LOWER EAST SIDE — The city's plan to make Delancey Street safer got mostly positive feedback when it was introduced Wednesday — but the length of time it would take to put in place would put more lives at risk, residents complained.
In the wake of 12-year-old Dashane Santana's death last month, the Department of Transportation plans to widen sidewalks into landscaped plazas and change traffic patterns and signal timing along the most dangerous stretches of Delancey Street, officials told Community Board 3.
The goal is to make Delancey Street feel less like a highway and more like a neighborhood street, said Josh Benson, director of bicycle and pedestrian programs for the DOT.
"This is more than I expected, and I'm pleased about that," David Crane, chairman of CB3's Transportation and Public Safety Committee, said following the meeting. "These are big changes…I'm hopeful it will be a much safer situation."
The city plans to narrow Delancey Street's rushing flow of traffic by eliminating unnecessary lanes and parts of the service roads that border the street.
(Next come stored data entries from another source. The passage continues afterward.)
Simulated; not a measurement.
{"formula": "Au4In", "space_group": "Imma", "property": "Bader charges", "method": {"name": "r²SCAN, with Bader's analysis of the density", "program": "our DFT code", "known_error": "In our tests on over 100 crystals, our DFT code's and VASP's mean charges of an element differed by 0.01 e in the median, and by about 0.3 e at most, in perchlorates, where our DFT code's match a calculation with all the electrons."}, "notes": ["A Bader charge is not an oxidation state: in a salt it's usually smaller, and in an alloy it also counts how the atoms share the space.", "Our own script averages the atoms' charges, and gives any maximum of the density on a bond between two like atoms of a non-metal or metalloid to those atoms.", "Electrons between the atoms, as in an electride, count as an atom's unless the density has a maximum there.", "The values leave out spin–orbit coupling."], "caution": "The crystal's structure or ground state is in some doubt; see the notes after the results.", "values": {"mean_charges_e": {"Au": -0.24, "In": 0.95}, "mean_basin_volumes_Å3": {"Au": 19.3, "In": 15.6}}, "structure": {"cell": {"a": 4.205, "b": 5.861, "c": 15.078}, "sites": [["Au", "4a", 0, 0, 0], ["Au", "4e", 0, 0.25, 0.407], ["Au", "8h", 0, 0.0084, 0.1897], ["In", "4e", 0, 0.25, 0.6106]], "relaxed_in": "r²SCAN", "starting_structure": "a calculated one from the Alexandria database"}, "ground_state": {"method": "r²SCAN", "program": "our DFT code", "energy_above_hull_meV_per_atom": 18, "magnetic_order": "none"}, "notes_on_the_results": {"notes": ["The remaining notes are on the crystal's structure and ground state.", "Another structure of this formula, one from Alexandria in space group P-1, lies 15 meV per atom below the crystal."]}, "run_times": {"this_property": ["Our DFT code, r²SCAN single point with Bader charges (10 atoms, 480 k-points): 77 s on 4 vCPUs (Intel Xeon)."]}}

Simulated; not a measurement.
{"formula": "Pd4AuAl", "space_group": "Cmmm", "property": "electric field gradients and quadrupole couplings", "method": {"name": "r²SCAN", "program": "our DFT code", "known_error": "In our tests on 74 crystals, 83 quadrupole couplings of various elements lay typically 10% from the measured ones, and within 25% four times in five, though small ones can be far off."}, "notes": ["The gradients are for atoms at rest. Vzz is the tensor's principal value of largest size. A coupling is the size of eQVzz/h, for the isotope's tabulated quadrupole moment Q (Stone, IAEA, INDC(NDS)-0833, 2021). A site's number counts its element's sites in the structure's order. The gradients are calculated with harder PAW data than usual, which can change the gradients at elements other than Au by about a tenth.", "Spin–orbit coupling is left out, which can move the gradients at and beside Au. In our tests it moved some heavy elements' by next to nothing, and Bi's in Bi₂Se₃ by over half."], "caution": "Some of these results are doubtful; see the notes after them.", "structure": {"cell": {"a": 4.053, "b": 11.122, "c": 4.014}, "sites": [["Pd", "4i", 0, 0.3371, 0], ["Pd", "4j", 0, 0.1633, 0.5], ["Au", "2a", 0, 0, 0], ["Al", "2c", 0.5, 0, 0.5]], "relaxed_in": "r²SCAN", "starting_structure": "a calculated one from the Alexandria database"}, "values": {"sites": {"Pd1": {"Vzz_1e21_V_per_m2": -4.1, "asymmetry": 0.35, "isotope": "105Pd", "quadrupole_coupling_size_MHz": 65.4, "highest_NQR_line_MHz": 19.2}, "Pd2": {"Vzz_1e21_V_per_m2": -3.96, "asymmetry": 0.47, "isotope": "105Pd", "quadrupole_coupling_size_MHz": 63.3, "highest_NQR_line_MHz": 18.3}, "Al": {"Vzz_1e21_V_per_m2": -0.89, "asymmetry": 0.08, "isotope": "27Al", "quadrupole_coupling_size_MHz": 3.16, "highest_NQR_line_MHz": 0.948}}}, "ground_state": {"method": "r²SCAN", "program": "our DFT code", "energy_above_hull_meV_per_atom": 53, "magnetic_order": "none"}, "notes_on_the_results": {"notes": ["By Löwdin's projections, Au's d orbitals hold 9.65 electrons, and dxy + dx²−y² − (dxz + dyz)/2 − dz² is −0.04, with z along the axis of Vzz. These counts move charge from anions to cations, so they compare only between sites with like neighbours, and to about 0.03 electron. A positive imbalance makes Vzz more positive, but uneven p orbitals, which aren't counted, often outweigh it.", "The gradient at Pd1 and Pd2 is what is left of large parts that cancel. In our repeats of gradients over 0.3 × 10²¹ V/m² that passed our other checks, our DFT code's and VASP's sizes differed by over a quarter at 3 of 36 sites of Pd and 12 of 55 of Pt.", "At Pd1, Pd2 and Al, a coarser mesh of k-points may change the gradient by up to a quarter, or by 0.04 × 10²¹ V/m² where it is small."]}, "run_times": {"this_property": ["Our DFT code, r²SCAN single point with electric field gradients (6 atoms, 4,500 k-points, 800 eV cutoff): 36 s on 16 vCPUs (Intel Xeon).", "Our DFT code, r²SCAN single point with electric field gradients (6 atoms, 2,112 k-points, 800 eV cutoff): 50 s on 4 vCPUs (Intel Xeon).", "Our DFT code, r²SCAN single point (6 atoms, 972 k-points): 33 s on 4 vCPUs (Intel Xeon).", "Together these used 15 vCPU-minutes."]}}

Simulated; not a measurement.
{"formula": "PuO2(IO3)2", "space_group": "P2_1/c", "property": "band gap", "method": {"name": "HSE06, without phonons or spin–orbit coupling", "program": "dft", "known_error": "We have no test on such magnets, and in our tests on four magnetic dioxides of actinides HSE06 missed the measured gap by 0.3 eV on average."}, "notes": ["The least direct gap is taken within one spin.", "HSE06's band edges were sought on its k-mesh, at points where the ground state's bands lie at or near their edges, and where its own levels pointed to a narrower gap. So a place that symmetry doesn't fix is usually taken from those bands, and is only rough.", "Spin–orbit coupling, which is left out, splits a partly filled f shell, and may change this gap markedly.", "Coordinates of k are in the reciprocal axes of the conventional cell.", "The remaining notes are on the crystal's structure and ground state.", "A partly filled 5f shell has several states in r²SCAN, and a calculation can end in one that is up to 0.1 eV per atom above the lowest, with another gap and another ranking of the magnetic orders.", "r²SCAN puts the filled 5f levels of plutonium too high and the empty ones too low, so the real gap may be much wider than r²SCAN's, as it was by 1.5 to 2 eV in our tests of three dioxides.", "r²SCAN+rVV10 can choose the wrong magnetic order, or give one to a crystal that really has none."], "caution": "The crystal's structure or ground state is in some doubt; see the notes after the results.", "structure": {"cell": {"a": 4.203, "b": 16.929, "c": 5.49, "beta": 118.68}, "sites": [["Pu", "2a", 0, 0, 0], ["I", "4e", 0.4131, 0.1635, 0.7509], ["O", "4e", 0.1533, 0.6328, 0.7255], ["O", "4e", 0.1839, 0.0499, 0.3177], ["O", "4e", 0.4262, 0.0643, 0.9002], ["O", "4e", 0.4133, 0.7189, 0.4314]], "relaxed_in": "r²SCAN+rVV10", "starting_structure": "a guess, made by putting other elements into another crystal's structure, and relaxing or resizing it with learned potentials"}, "values": {"band_gap_eV": 3.08, "gap_type": "indirect", "valence_top_at": "near k = (0.4, 0, 0)", "conduction_bottom_at": "zone-boundary point k = (0, 0, 0.5)", "least_direct_gap_eV": 3.15, "least_direct_gap_at": "near k = (0.02, 0, 0.37)", "band_gap_with_spin_orbit_eV": null}, "ground_state": {"method": "r²SCAN+rVV10", "program": "dft", "energy_above_hull_meV_per_atom": 0, "band_gap_eV": 1.44, "band_gap_with_spin_orbit_eV": 1.4, "magnetic_order": "ferromagnetic", "kind_of_order_is_decided_in_this_method": false}, "notes_on_the_results": {"notes": ["Both edges belong to the majority spin.", "HSE06 with spin–orbit coupling isn't set up here for magnets. The change that the coupling makes in r²SCAN+rVV10 would leave a gap of 3.04 eV, but what it does to this partly filled shell there needn't hold in HSE06.", "The remaining notes are on the crystal's structure and ground state.", "The ground state's moments on plutonium are the spins alone, without the orbital moments that spin–orbit coupling brings. The real moments on plutonium, and their order, may be quite different, or they may vanish.", "The magnetic order is undecided, since the lowest states are too close to rank with confidence."]}, "run_times": {"this_property": ["HSE06 single point with band energies, 2 runs (22 atoms, 20 k-points, bands at 8 k-points, spin-polarised): 18 to 22 min each on 16 vCPUs (Intel Xeon).", "PBEsol+U single point, 2 runs (22 atoms, 10 k-points, spin-polarised): 44 to 95 s each on 4 vCPUs (Intel Xeon).", "PBEsol+U single point (22 atoms, 10 k-points, spin-polarised): 47 s on 16 vCPUs (Intel Xeon).", "PBEsol+U search for the lowest filling of the orbitals (22 atoms, 10 k-points, spin-polarised, light settings): 6.8 min on 4 vCPUs (Intel Xeon).", "Together these used 12 vCPU-hours."]}}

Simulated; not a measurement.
{"formula": "CaLaNS", "space_group": "R3m", "property": "second-order optical susceptibility", "method": {"name": "r²SCAN perturbation theory to third order, for the electrons at low frequency with the ions held", "program": "The DFT code, with our own scripts for the figures over directions", "known_error": "In our tests on 17 crystals with gaps over 1.5 eV in r²SCAN, a main entry was typically 15% from the one measured with infrared light and at worst 3 times it, in NaNO₂, and small entries were far rougher."}, "notes": ["The response has local fields but no excitons, and keeps r²SCAN's own gap, which is about 2.3 eV on its k-mesh, though a mesh can miss the band edges.", "d is half of χ⁽²⁾, in Voigt's notation with x along a and z along c. Symmetry, and Kleinman's at low frequency, gives the entries that aren't listed, and all change sign in the inverted crystal.", "A powder's d is Kurtz and Perry's root mean square over orientations, which ignores phase matching. The largest d is a size, without its sign.", "The remaining notes are on the crystal's structure and ground state.", "The gap in r²SCAN is typically 20 to 30% too narrow, by our tests."], "structure": {"cell": {"a": 3.855, "c": 19.351}, "sites": [["Ca", "3a", 0, 0, 0], ["La", "3a", 0, 0, 0.4754], ["N", "3a", 0, 0, 0.7494], ["S", "3a", 0, 0, 0.2471]], "relaxed_in": "r²SCAN", "starting_structure": "a calculated one from the Alexandria database"}, "values": {"powder_d_pm_per_V": 8.85, "largest_d_with_pump_and_harmonic_polarised_alike_pm_per_V": 13.3, "light_polarised_for_that_d": "at θ = 65° from z and φ = 30° from x", "d_pm_per_V": {"d22": 8.59, "d31": -6.49, "d33": -1.41}, "refractive_indices_for_light_polarised": {"across c": 2.526, "along c": 2.406}, "miller_ratio_pm_per_V": 0.063}, "ground_state": {"method": "r²SCAN", "program": "dft", "energy_above_hull_meV_per_atom": 65, "magnetic_order": "none"}, "notes_on_the_results": {"notes": ["Miller's ratio is the powder's d over the cube of the mean linear susceptibility. The run bounds its own numerical error at 0.01 pm/V in an entry of d."]}, "run_times": {"this_property": ["r²SCAN DFPT Raman tensors and χ⁽²⁾ with their ground state (4 atoms, 6×6×6 k-mesh, further k-points of its own for the field's response): 45 s on 16 vCPUs (Intel Xeon)."]}}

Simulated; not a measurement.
{"formula": "CaMgIr", "space_group": "Pnma", "property": "Bader charges", "method": {"name": "r²SCAN, with Bader's analysis of the density", "program": "our DFT code", "known_error": "In our tests on over 100 crystals, our DFT code's and VASP's mean charges of an element differed by 0.01 e in the median, and by about 0.3 e at most, in perchlorates, where our DFT code's match a calculation with all the electrons."}, "notes": ["A Bader charge is not an oxidation state: in a salt it's usually smaller, and in an alloy it also counts how the atoms share the space.", "Our own script averages the atoms' charges, and gives any maximum of the density on a bond between two like atoms of a non-metal or metalloid to those atoms.", "Electrons between the atoms, as in an electride, count as an atom's unless the density has a maximum there.", "The values leave out spin–orbit coupling."], "values": {"mean_charges_e": {"Ca": 1.31, "Mg": 1.47, "Ir": -2.78}, "mean_basin_volumes_Å3": {"Ca": 13.8, "Mg": 6.9, "Ir": 41.4}}, "structure": {"cell": {"a": 7.177, "b": 4.171, "c": 8.297}, "sites": [["Ca", "4c", 0.0285, 0.25, 0.1729], ["Mg", "4c", 0.1387, 0.25, 0.5589], ["Ir", "4c", 0.2708, 0.25, 0.8699]], "relaxed_in": "r²SCAN", "starting_structure": "a calculated one from the Alexandria database"}, "ground_state": {"method": "r²SCAN", "program": "our DFT code", "energy_above_hull_meV_per_atom": 63, "magnetic_order": "none"}, "run_times": {"this_property": ["Our DFT code, r²SCAN single point with Bader charges (12 atoms, 360 k-points): 11 s on 16 vCPUs (AMD EPYC)."]}}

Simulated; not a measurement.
{"formula": "Li4OsH6", "space_group": "R-3c", "property": "Mössbauer parameters", "of": {"nucleus": "189Os"}, "method": {"name": "r²SCAN", "program": "dft", "known_error": "In our tests its isomer shifts missed 5 measured ones by 0.18 mm/s on average, of a range of 5.3."}, "notes": ["The parameters are for atoms at rest. They are calculated with harder PAW data than usual. Velocities are for the γ ray of 36.2 keV. The coupling is eQVzz, for the ground level's tabulated quadrupole moment Q of +860 mb (Stone, IAEA, INDC(NDS)-0833, 2021).", "The isomer shift is against a source of ¹⁸⁹Ir, from the density at the nucleus by a straight line that is fitted to the measured shifts of 5 sites. So few sites, none of them in an alloy, make the known error itself unsure, and three of them are complex ions, which we calculated in salts of our own choice. We haven't compared this nucleus's calculated couplings with measured ones.", "Spin–orbit coupling is left out, which can move the gradients at and beside Os. In our tests it moved some heavy elements' by next to nothing, and Bi's in Bi₂Se₃ by over half.", "The remaining notes are on the crystal's structure and ground state.", "The gap in r²SCAN is typically 20 to 30% too narrow, by our tests.", "With spin–orbit coupling a gap in r²SCAN is usually too narrow, so it needn't be nearer the real one than the gap without."], "values": {"sites": {"Os": {"isomer_shift_mm_per_s": 0.37}}}, "structure": {"cell": {"a": 8.201, "c": 10.082}, "sites": [["Li", "6a", 0, 0, 0.25], ["Li", "18e", 0.4022, 0, 0.25], ["Os", "6b", 0, 0, 0], ["H", "36f", 0.0461, 0.1892, 0.4015]], "relaxed_in": "r²SCAN", "starting_structure": "a calculated one from the Materials Project"}, "ground_state": {"method": "r²SCAN", "program": "dft", "energy_above_hull_meV_per_atom": 0, "magnetic_order": "none"}, "notes_on_the_results": {"notes": ["By Löwdin's projections, Os's d orbitals hold 7.65 electrons, and dxy + dx²−y² − (dxz + dyz)/2 − dz² is +0.02, with z along the axis of Vzz. These counts move charge from anions to cations, so they compare only between sites with like neighbours, and to about 0.03 electron. A positive imbalance makes Vzz more positive, but uneven p orbitals, which aren't counted, often outweigh it."]}, "run_times": {"this_property": ["r²SCAN single point with electric field gradients (22 atoms, 256 k-points, 800 eV cutoff): 16 s on 4 vCPUs (AMD EPYC).", "r²SCAN single point (22 atoms, 256 k-points): 11 s on 4 vCPUs (AMD EPYC).", "Together these used 1.8 vCPU-minutes."]}}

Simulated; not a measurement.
{"formula": "Ta3WB4", "space_group": "Amm2", "property": "Bader charges", "method": {"name": "r²SCAN, with Bader's analysis of the density", "program": "our DFT code", "known_error": "In our tests on over 100 crystals, our DFT code's and VASP's mean charges of an element differed by 0.01 e in the median, and by about 0.3 e at most, in perchlorates, where our DFT code's match a calculation with all the electrons."}, "notes": ["Sites are numbered by element in the order of the structure's list, and are given only where an element's atoms differ by 0.05 e or more.", "A Bader charge is not an oxidation state: in a salt it's usually smaller, and in an alloy it also counts how the atoms share the space.", "Our own script averages the atoms' charges, and gives any maximum of the density on a bond between two like atoms of a non-metal or metalloid to those atoms.", "Electrons between the atoms, as in an electride, count as an atom's unless the density has a maximum there.", "The values leave out spin–orbit coupling."], "values": {"mean_charges_e": {"Ta": 1.22, "W": 0.54, "B": -1.05}, "charges_of_unlike_sites_e": {"Ta1": 1.16, "Ta2": 1.25, "B1": -1.13, "B2": -1.02, "B3": -1.03}, "mean_basin_volumes_Å3": {"Ta": 12.4, "W": 14.2, "B": 9.1}}, "structure": {"cell": {"a": 6.276, "b": 3.251, "c": 8.613}, "sites": [["Ta", "2a", 0, 0, 0], ["Ta", "4c", 0.2525, 0, 0.2915], ["W", "2b", 0.5, 0, 1.001], ["B", "2a", 0, 0, 0.7062], ["B", "2b", 0.5, 0, 0.7046], ["B", "4c", 0.2516, 0, 0.5844]], "relaxed_in": "r²SCAN", "starting_structure": "a calculated one, made by putting other elements into a structure from the Materials Project or the Crystallography Open Database and relaxing it with the learned potential PET-OMat"}, "ground_state": {"method": "r²SCAN", "program": "our DFT code", "energy_above_hull_meV_per_atom": 1, "magnetic_order": "none"}, "run_times": {"this_property": ["Our DFT code, r²SCAN single point with Bader charges (8 atoms, 1,024 k-points): 43 s on 4 vCPUs (AMD EPYC)."]}}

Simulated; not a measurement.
{"formula": "InVO(PO4)", "space_group": "P-1", "property": "band gap and magnetic moments under pressure", "method": {"name": "r²SCAN+U (U = 1 eV on V), from cells of slightly less and more volume with the shape and atoms relaxed, at 0 K", "program": "dft", "known_error": "In our tests of r²SCAN on nine mostly stiff crystals without moments, the gap's dE/d ln V was on average 1.0 eV from the measured one and its dE/dP 7 meV per GPa, though a soft crystal's error per GPa can be many times that, and those tests say nothing of a magnet's slopes."}, "notes": ["The remaining notes are on the crystal's structure and ground state.", "In our tests on oxides, the gap in r²SCAN with a U missed measured ones by 0.5 eV on average, and was about as often too wide as too narrow.", "r²SCAN+U can choose the wrong magnetic order, or give one to a crystal that really has none."], "caution": "Some of these results are doubtful; see the notes after them.", "values": {"gap_slope_with_pressure_meV_per_GPa": 3.1, "gap_slope_with_log_volume_eV": -0.35, "least_direct_gap_slope_with_log_volume_eV": 0.23, "log_moment_slope_with_log_volume": 0.07, "hydrostatic_bulk_modulus_GPa": 110}, "structure": {"cell": {"a": 5.11, "b": 6.28, "c": 6.674, "alpha": 109.38, "beta": 108.75, "gamma": 95.45}, "sites": [["In", "2i", 0.0748, 0.2922, 0.0134], ["V", "2i", 0.3414, 0.8673, 0.7445], ["P", "2i", 0.3312, 0.3117, 0.5988], ["O", "2i", 0.0801, 0.2909, 0.3849], ["O", "2i", 0.2318, 0.1649, 0.7173], ["O", "2i", 0.2697, 0.9903, 0.0394], ["O", "2i", 0.4222, 0.7696, 0.4629], ["O", "2i", 0.4384, 0.5653, 0.7745]], "relaxed_in": "r²SCAN+U (U = 1 eV on V)", "starting_structure": "a guess, made by putting other elements into another crystal's structure, and relaxing or resizing it with learned potentials"}, "ground_state": {"method": "r²SCAN+U", "program": "dft", "energy_above_hull_meV_per_atom": 0, "band_gap_eV": 1.58, "magnetic_order": "antiferromagnetic"}, "notes_on_the_results": {"notes": ["With 2% less and more volume (steps of 0.02 in ln V), and the shape and atoms relaxed, in the same magnetic order, the pressure changes by +2.32 and −2.08 GPa, which is a bulk modulus of 110 GPa. Each 1% of volume changes a by 0.32%, b by 0.24% and c by 0.47%, and the angles too.", "The r²SCAN+U gap changes by +4 meV when squeezed and by −9 meV when stretched, so dE/d ln V is −0.35 eV and dE/dP is 3.1 meV per GPa. The two sides differ, so that slope is rough.", "The least direct gap changes by −6 meV when squeezed and by +3 meV when stretched, so its dE/d ln V is 0.23 eV and its dE/dP is −2.1 meV per GPa. The two sides differ, so that slope is rough.", "The integral of the spin density's size, which is 0.27 μB per atom, changes by −0.14% when squeezed and by +0.15% when stretched, so d ln m/d ln V is 0.07.", "A slope of under 1 eV in the volume is within the method's error, so even its sign is unsure."]}, "run_times": {"this_property": ["r²SCAN+U relaxation in a fixed cell, 9 runs (32 atoms, 128 k-points, spin-polarised): from 2.1 min (4 steps) to 3.5 min (6 steps) on 16 vCPUs (AMD EPYC), summing to 27 min.", "r²SCAN+U single point with band energies, 3 runs (32 atoms, 128 k-points, spin-polarised): from 40 s (bands at 43 k-points) to 2.2 min (bands at 58 k-points) on 16 vCPUs, summing to 3.9 min.", "Together these used 8.1 vCPU-hours."]}}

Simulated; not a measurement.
{"formula": "WCrAl2", "space_group": "P4mm", "property": "plasma frequency and Fermi velocity", "method": {"name": "r²SCAN", "program": "The DFT code and BoltzTraP2 26.3.1", "known_error": "In our tests on 28 metals, its plasma frequencies missed the measured ones by 13% in the median and were mostly too high, most of all in the magnets Fe and FeSn, at 1.7 and 2.6 times the measured."}, "notes": ["BoltzTraP2 interpolated the bands from 324 irreducible k-points. The sums over the Fermi surface are at 300 K, without spin–orbit coupling. The plasma frequency is Drude's, unscreened. All electrons are taken to have one mean free path λ, which isn't calculated. Correlations that make electrons heavier are left out.", "The remaining notes are on the crystal's structure and ground state.", "r²SCAN puts the magnetic metals Cr, Fe and Co too low in energy beside many of their compounds, so one that has been made can seem unstable, most of all where that element is among its competing phases."], "values": {"plasma_frequency_eV": 4.06, "rms_fermi_velocity_1e5_m_per_s": 4.76, "resistivity_times_mean_free_path_1e-16_ohm_m2": 14.6, "lowest_plasma_frequency_eV": 2.51, "highest_plasma_frequency_eV": 4.65, "resistivity_times_mean_free_path_along_best_axis_1e-16_ohm_m2": 11.3, "resistivity_times_mean_free_path_along_worst_axis_1e-16_ohm_m2": 34.9}, "structure": {"cell": {"a": 3.11, "c": 5.838}, "sites": [["W", "1a", 0, 0, 0], ["Cr", "1b", 0.5, 0.5, 0.2225], ["Al", "1a", 0, 0, 0.4665], ["Al", "1b", 0.5, 0.5, 0.733]], "relaxed_in": "r²SCAN", "starting_structure": "a calculated one from the Alexandria database"}, "ground_state": {"method": "r²SCAN", "program": "dft", "energy_above_hull_meV_per_atom": 132, "magnetic_order": "none"}, "notes_on_the_results": {"notes": ["The plasma frequency is 4.65 eV in the ab plane and 2.51 along c, with a root mean square of 4.06. On their own k-mesh, these sums have 0.39 states per eV and atom at the Fermi level.", "The resistivity times λ is 11.3 × 10⁻¹⁶ Ω m² in the ab plane and 34.9 along c, with a harmonic mean of 14.6."]}, "run_times": {"this_property": ["r²SCAN single point with band energies, 3 runs (4 atoms, 810 k-points): from 9 s (bands at 135 k-points) to 12 s (bands at 320 k-points) on 4 vCPUs (AMD EPYC), summing to 31 s.", "BoltzTraP2, band interpolation and Boltzmann transport, 2 runs (4 atoms, 5 bands): 5 s (135 irreducible k-points) and 6 s (324 irreducible k-points) on 4 vCPUs (AMD EPYC).", "Together these used 2.8 vCPU-minutes."]}}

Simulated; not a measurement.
{"formula": "KF", "space_group": "Fm-3m", "property": "the gap and the moments in a hybrid functional", "method": {"name": "a hybrid functional, starting from the crystal as relaxed in r²SCAN", "program": "dft", "settings": {"hybrid": "r2SCANh"}, "run_in": "r²SCANh", "as_run": ["The DFT code calculated the crystal as relaxed in r²SCAN, with no atom moved, in r²SCANh, which has 10% exact exchange at every range, with the rest of exchange and correlation from r²SCAN."], "in_general": "Bands and any moments are made self-consistent in the hybrid from the ground state's magnetic order, with atoms held and without spin–orbit coupling. The less a crystal screens, the more exact exchange it needs. In our tests against 125 nonmagnetic solids' measured gaps, HSE06 was mostly nearer where PBE0 gave under 5 eV, which averaged 0.5 too wide. PBE0 was nearer above. Beyond 6.5 eV both fell short. The DFT code gives the levels and the moments, and our own scripts find the band edges among them."}, "notes": ["The DFT code calculated the crystal as relaxed in r²SCAN, with no atom moved, in r²SCANh, which has 10% exact exchange at every range, with the rest of exchange and correlation from r²SCAN."], "values": {"band_gap_by_r²SCANh_in_eV": 7.9}, "structure": {"cell": {"a": 5.318}, "sites": [["K", "4a", 0, 0, 0], ["F", "4b", 0.5, 0.5, 0.5]], "relaxed_in": "r²SCAN", "starting_structure": "a measured one from the Crystallography Open Database"}, "notes_on_the_results": {"notes": ["Band gap (r²SCANh): 7.90 eV, direct, at Γ. r²SCAN's own gap is 6.91 eV, and direct."]}, "run_times": {"this_calculation": ["r²SCANh single point with band energies (2 atoms, 5×5×5 k-mesh, bands at 4 k-points): 3 s on 16 vCPUs (AMD EPYC)."]}}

This will allow the DOT to bump the sidewalks out into the street, narrowing 14 of the 19 crosswalks between the Bowery and Clinton Street, Benson said.
The biggest impact will be at Clinton Street, where the DOT will cut 49 feet off a crosswalk that is now 165 feet long, including a 30-foot median, Benson said.
"Taking off the 49 feet is amazing," said Linda Jones, a Lower East Side resident and CB3 member who said the DOT's plan would make the intersection safer.
But some residents raised concerns about the fact that the city's changes won't be put into effect until the end of June.
"Maybe somebody else will get killed by June," said Martin Glass, 81, a longtime Lower East Side resident. "That to me is absolutely horrendous."
Nahum Freidowitz, 60, another Lower East Side resident, asked why the city couldn't immediately lengthen pedestrian walk signals along Delancey Street.
"Even if it would create more traffic coming off the [Williamsburg Bridge], it would save lives," Freidowitz said.
Benson replied that changing the signal timing now would create gridlock, which wouldn't just be inconvenient for cars — it would also be dangerous for pedestrians. He said it made more sense to implement the DOT's entire plan as a whole, which will take until the end of June.
Benson also gave residents more detail about the traffic pattern changes the DOT is proposing.
The DOT plans to eliminate three left turns: from eastbound Delancey onto Chrystie Street, from eastbound Delancey onto Allen Street and from southbound Essex Street onto Delancey.
The city also intends to add a new right turn from Clinton Street onto the Williamsburg Bridge, and will force cars on the westbound Delancey Street service road to take a right onto Clinton Street, rather than continuing along Delancey.
Some residents objected to these changes, worried that they could worsen traffic congestion in the neighborhood. Most said they wanted to see how the new traffic patterns worked before they decided.
Local elected officials including Assembly Speaker Sheldon Silver, State Sen. Daniel Squadron and City Councilwoman Margaret Chin have praised the DOT's plan, as did the Transportation Alternatives advocacy group.
"The improvements, which prioritize neighborhood trips over vehicles traveling through the LES and Chinatown, are the steps that will ensure no other family suffers the loss that Dashane's family has had to endure," a Transportation Alternatives spokeswoman said in a statement Thursday.
Santana, a talented singer and dancer who had applied to The Julliard School, was struck and killed by a minivan as she crossed Delancey Street at Clinton Street Jan. 13.
Nine people, including Santana, have been killed in accidents along Delancey Street since 2006, and more than 600 people were injured there between 2006 and 2010, the DOT said.
The intersections of Delancey Street at Clinton and Essex streets are by far the worst for injuries, with 129 pedestrians, cyclists or motor vehicle occupants injured at each intersection between 2006 and 2010, according to the DOT.
In nearly half of the crashes involving pedestrians, the pedestrian was crossing with the walk signal, showing that the current traffic patterns and signals are not effectively protecting pedestrians from vehicles, Benson said.
Community Board 3's Transportation Committee will continue discussing the DOT's Delancey Street proposal Feb. 15 at 6:30 p.m. at 111 Division St. The committee will vote on whether to support the proposal in March.